More 'Americana', this time from The Staple Singers featuring Mavis Staples, the best soul/gospel singer since Mahalia Jackson.
"The Staple Singers’ place in music history was set in stone more than 40 years ago with two of soul’s greatest singles, “Respect Yourself” and the even more powerful, “I’ll Take You There.”But the family group – patriarch Roebuck “Pops” Staples, lead singer Mavis and siblings Pervis, Cleotha and Yvonne - had been, by then, a major force in American music, culture and politics for more than a decade. Their downhome Mississippi-rooted gospel helped put the cross in “crossover,” taking the group from success in the sacred field to headlining status at the Newport Folk Festival and a frontline position in the battle for civil rights alongside the Rev. Martin Luther King. Their rural roots even caught the ear of Roebuck’s fellow Mississippian, the self-styled King of Hillbilly Rock, Marty Stuart, who performed and recorded with the Staples and who, along with GRAMMY-winning producer/guitarists T-Bone Burnett and Buddy Miller, helps keep the Pops Staples guitar sound alive today as one of the keystones of Americana."
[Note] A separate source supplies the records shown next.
Relaxed structures: In0.3125Ga0.6875As/Al0.8125Ga0.1875As0.875Sb0.125 on GaAs(001)

Each layer is strained to the substrate's lattice, and an alloy is one quasirandom cell.

Bulk Al0.8125Ga0.1875As0.875Sb0.125, strained in its (001) plane (13 Al, 14 As, 3 Ga and 2 Sb atoms), relaxed in r2SCAN+rVV10:
32
Lattice="7.9917 0 0 0 7.9917 0 0 0 11.5876" pbc="T T T"
Al 3.993 0.009 0.708
Al 0.016 3.996 0.745
Al 3.98 3.985 0.727
Al 0.001 7.989 0.726
As 2.011 0.019 2.145
As 5.978 0.02 2.143
As 2.012 3.972 2.143
As 5.979 3.978 2.144
Ga 2.073 5.977 3.514
Ga 5.909 5.995 3.538
Al 2.003 2.013 3.598
Al 5.987 1.999 3.616
As 0.015 2.03 5.034
As 3.98 2.018 5.041
Sb 0.01 5.98 5.048
As 3.975 5.973 5.031
Al 3.903 7.99 6.422
Al 0.107 0.112 6.519
Al 3.989 3.994 6.512
Al 0 3.901 6.609
As 2.03 0.02 7.999
Sb 5.976 0.007 7.987
As 2.018 3.978 7.993
As 5.969 3.977 7.991
Al 2.016 2.004 9.445
Ga 1.999 5.989 9.42
Al 5.979 2.087 9.526
Al 5.995 5.894 9.501
As 0.02 2.011 10.894
As 3.977 2.011 10.899
As 0.018 5.978 10.893
As 3.98 5.979 10.892

A superlattice of the two layers (19 Al, 45 As, 20 Ga, 9 In and 3 Sb atoms), relaxed in r2SCAN:
96
Lattice="7.9917 0 0 0 7.9917 0 0 0 35.1429" pbc="T T T"
Ga 3.964 4.014 0.725
In 3.967 7.982 0.727
In 0.036 0.076 0.831
In 0.031 3.92 0.824
As 5.876 4.068 2.238
As 5.968 7.924 2.341
As 2.112 3.978 2.362
As 2.033 0.028 2.461
Ga 5.977 5.972 3.749
In 5.955 2.026 3.821
Ga 2.013 5.979 3.799
Ga 2.045 2.022 3.855
As 4.02 5.989 5.209
As 7.966 5.976 5.184
As 0.083 2.011 5.309
As 3.917 2.002 5.381
Ga 4.003 4.043 6.686
Ga 7.985 4.03 6.669
Ga 4.002 7.943 6.681
Ga 7.984 7.954 6.666
As 1.995 4.099 8.039
As 5.994 4.001 8.108
As 2.006 7.886 8.057
As 5.98 7.989 8.126
Ga 2.013 5.978 9.539
Ga 5.978 5.981 9.547
In 2.018 2.009 9.552
Ga 5.97 2.015 9.555
As 0.014 5.991 10.894
As 7.894 1.992 11.015
As 3.98 5.912 10.986
As 4.087 2.096 11.11
In 0.008 4.036 12.576
Ga 3.995 4.046 12.577
In 0.011 7.943 12.578
In 3.99 7.959 12.58
As 2.088 4.003 14.134
As 5.904 4.123 14.077
As 1.999 0 14.233
As 5.999 7.87 14.172
Ga 2.01 2.022 15.595
In 5.992 2.023 15.578
Ga 2.016 5.976 15.606
Ga 5.974 5.974 15.642
As 0.006 5.971 17.034
As 0.092 2.013 17.104
As 3.91 1.997 17.096
As 3.988 5.991 17.067
Al 3.975 0.004 18.476
Al 0.01 4.009 18.494
Al 3.988 3.989 18.468
Al 0.02 7.972 18.471
As 2.005 0.002 19.912
As 5.984 0.023 19.873
As 2.015 3.986 19.878
As 5.978 3.973 19.886
Al 2.002 2.019 21.325
Al 5.988 1.995 21.349
Ga 2.073 5.967 21.272
Ga 5.908 5.997 21.268
As 0.016 2.033 22.758
As 3.979 2.018 22.766
Sb 0.003 5.979 22.783
As 3.982 5.97 22.769
Al 3.904 0 24.144
Al 0.109 0.117 24.237
Al 3.991 3.99 24.238
Al 7.988 3.899 24.332
As 2.029 0.019 25.71
Sb 5.979 0.006 25.702
As 2.015 3.978 25.707
As 5.971 3.974 25.711
Al 2.01 2.001 27.149
Ga 1.995 5.99 27.128
Al 5.983 2.085 27.234
Al 5.999 5.893 27.211
As 0.021 2.004 28.601
As 3.974 2.013 28.587
As 0.019 5.983 28.606
As 3.979 5.977 28.586
Al 3.997 0.012 29.972
Al 7.99 -0.001 30.031
Al 0.022 3.993 30.028
Al 3.973 3.983 29.999
As 2.035 0.031 31.417
As 5.956 0.021 31.429
As 2.016 3.963 31.427
As 5.974 3.973 31.397
Ga 2.1 5.987 32.768
Ga 5.888 5.976 32.799
Al 2.018 2.005 32.894
Al 5.967 2.016 32.886
As 7.989 1.995 34.242
Sb 0.018 5.998 34.241
As 3.99 2.092 34.344
As 3.971 5.91 34.306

Here is a bonus track from the Staple Singers plus a comment attributed to Bob Dylan who later proposed to Mavis Staples and pursued her for seven years. https://www.theguardian.com/music/2016/feb/12/mavis-staples-i-often-think-what-would-have-happened-if-id-married-bob-dylan
'Uncloudy Day' from 1956, their first record:
"Uncloudy Day" was an early influence on Bob Dylan, who said of it in 2015, "It was the most mysterious thing I'd ever heard... I'd think about them even at my school desk...Mavis looked to be about the same age as me in her picture (on the cover of "Uncloudy Day")...Her singing just knocked me out...And Mavis was a great singer—deep and mysterious. And even at the young age, I felt that life itself was a mystery."